Testifying before the Senate Foreign Relations Committee, Powell said the United States is studying the proposal presented by North Korea last week during talks among U.S., North Korea and Chinese diplomats in Beijing.

Powell did not reveal specifics of the North Korean proposal beyond describing it as "leading to removal of the nuclear capability and maybe even deal with their missile capability."

"It's the kind of proposal we've seen previously from them. It's something we will study," Powell told senators. "But it is a proposal that is not going to take us in the direction we need to go."

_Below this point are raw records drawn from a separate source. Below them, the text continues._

{"compound": "SiO₂/Si(110)", "system": "O vacancy (charge 0; 0.2 Å into the amorphous SiO2 from the interface; nearest its centre are Si at 1.3 Å, Si at 1.4 Å and O at 2.2 Å) in a stack", "method": "PBEsol on HSE06 geometries", "remark": "atoms' shifts narrowly missed their lab check; one small model of the interface", "defect-induced O 1s core-level binding-energy shift without final-state effects, for an individual atom 3.6 Å from the defect centre [eV]": -0.01, "defect-induced Si 2p core-level binding-energy shift without final-state effects, for an individual atom 3.8 Å from the defect centre [eV]": 0.11, "initial-state Si 2p BE shift due to the defect for the atom with the lower of 2 distinct values 3.9 Å from its center [eV]": -0.07, "defect-induced Si 2p XPS binding energy shift in the initial-state approximation for the one atom of the higher-valued of 2 types located 3.9 Å from the center of the defect [eV]": 0.00, "defect-induced O 1s core-level binding-energy shift without final-state effects, for an individual atom 4.1 Å from the defect centre [eV]": 0.07}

DFT results

bare amorphous InGaZnO4, surface Ga atom (bonded to 4 O, and to O of the adsorbate; 1.6 Å below the adsorbate-free surface's top heavy atom) beside reacted H2O (split into OH (on Ga and In) and H (on O)), coverage 0.86 per nm² | r2SCAN ΔSCF on r2SCAN+rVV10 geometries (remark: its lab check passed, but had no case like this; one small patch, and a learned potential made the glass; other products may be lower) | core-level Ga 2p3/2 binding-energy shift (relative to the substrate's own line): 1.03 eV | initial-state part of the Ga 2p3/2 shift (relative to the substrate's own line): 0.68 eV | final-state (screening) part of the Ga 2p3/2 shift (relative to the substrate's own line): 0.35 eV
First-principles data

PBE+D3(BJ) gives Li2H2SeO5 (P2_1, no. 4) a formation energy of -1.38 eV per atom. In the lab, Li2H2SeO5 (P21) shows a formation enthalpy of -1420 kJ/mol (single crystal, 298.15 K, solution calorimetry).
RPBE predicts that a slab cut parallel to the (100) plane of VO2 (vanadium dioxide) (about 11 Å thick, with Se for the outermost O) has a density of states within about 0.2 eV of the Fermi level of 0.472 states/eV per atom, a spin polarisation near the Fermi level of 79.40 % and a largest spin moment on one atom of 1.320 μB.
r2SCAN+rVV10 predicts that a 2D slab of Hf3S5Te (Cm, no. 8) (1 layer) has an electron affinity of 4.97 eV.
MACE-MPA-0 (machine-learned potential) predicts that AlCoRuTa (P4mm, no. 99) has a bulk modulus of 223 GPa.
Computed values

Compound, Symmetry, Case, Method, Remark, Result
monoclinic Ge4SSe7, Pm, -, PBEsol+D3(BJ), -, electronic density of states near the Fermi level (within about 0.4 eV) 0.265 states/eV per atom
hexagonal Hf3Sn3P5N3, P-6, on the lattice of Sn3Ge3P5N3, vdW-DF, -, electronic density of states near the Fermi level (within about 0.4 eV) 0.213 states/eV per atom
tetragonal Zr2CN, P4/mmm, P4/mmm order with 67% unlike pairs, DFT-PBE, -, electronic density of states near the Fermi level (within about 0.4 eV) 0.252 states/eV per atom; energy relative to the P4mm ordering -12.48 meV per atom
In2Al4N5P, P3m1, -, DFT (r2SCAN), -, electronic density of states near the Fermi level (within about 0.4 eV) 0.037 states/eV per atom
La2Ru3Pt3B4, P6/mmm, -3% biaxial strain in the (10-10) plane, DFT-PBE, -, electronic density of states near the Fermi level (within about 0.4 eV) 0.414 states/eV per atom
trigonal GaB5N3P3, P3m1, at 1.5 GPa, GFN1-xTB (tight binding), -, electronic density of states near the Fermi level (within about 0.4 eV) 0.093 states/eV per atom
CrN, I4/mmm, -, MS2, doubtful, electronic density of states near the Fermi level (within about 0.4 eV) 0.069 states/eV per atom
Ir2CoAl3, C2/m, +1.2% uniaxial strain along [010], DFT (r2SCAN), doubtful, electronic density of states near the Fermi level (within about 0.4 eV) 0.271 states/eV per atom; spin polarisation in the vicinity of the Fermi level 45.41 %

Powell expressed both resolve against buckling under any pressure from North Korea and optimism that the differences with the communist nation could be resolved.

"We will not be intimidated by claims and threats" from North Korea about its nuclear program, Powell said, but he added, "the president still believes, and I still believe, a diplomatic solution is possible."

Powell referenced the North Korean proposal in comments to reporters Monday, prompting reports that North Korea was offering to halt nuclear development in return for economic and political concessions.

Powell did not address those reports Tuesday, but he declared, "as the president has said often and repeatedly -- and there should be no question about it -- we will not be blackmailed."

Describing the meeting last week in Beijing as "useful," Powell said the United States will continue to talk with allies in Asia and with the U.N. Security Council regarding North Korea, but added, "We will continue to hold North Korea accountable for its behavior in a variety of areas.

"They must be brought to understand that the presence of [nuclear] capability will buy them nothing. Only the total elimination of this kind of capability ... will bring about a solution to this problem."

He said the government in North Korea should concentrate its efforts on "taking care of 24 million starving people who deserve better than what they're getting from this regime."

At the White House, Press Secretary Ari Fleischer dismissed a suggestion of concessions to North Korea.

"The reason the world is in the spot it's in is because North Korea entered into an agreement and then did not keep up their terms of the agreement. They received aid in return for promising not to develop nuclear weapons. They took the aid, they ran with the aid and then they developed a nuclear weapons anyway," Fleischer said.

"So what the president has said is that we will not reward North Korea for bad behavior, that what we seek is North Korea's irrevocable and verifiable dismantlement of its nuclear weapons program, and we will not provide them inducements for doing what they always said they were going to do anyway."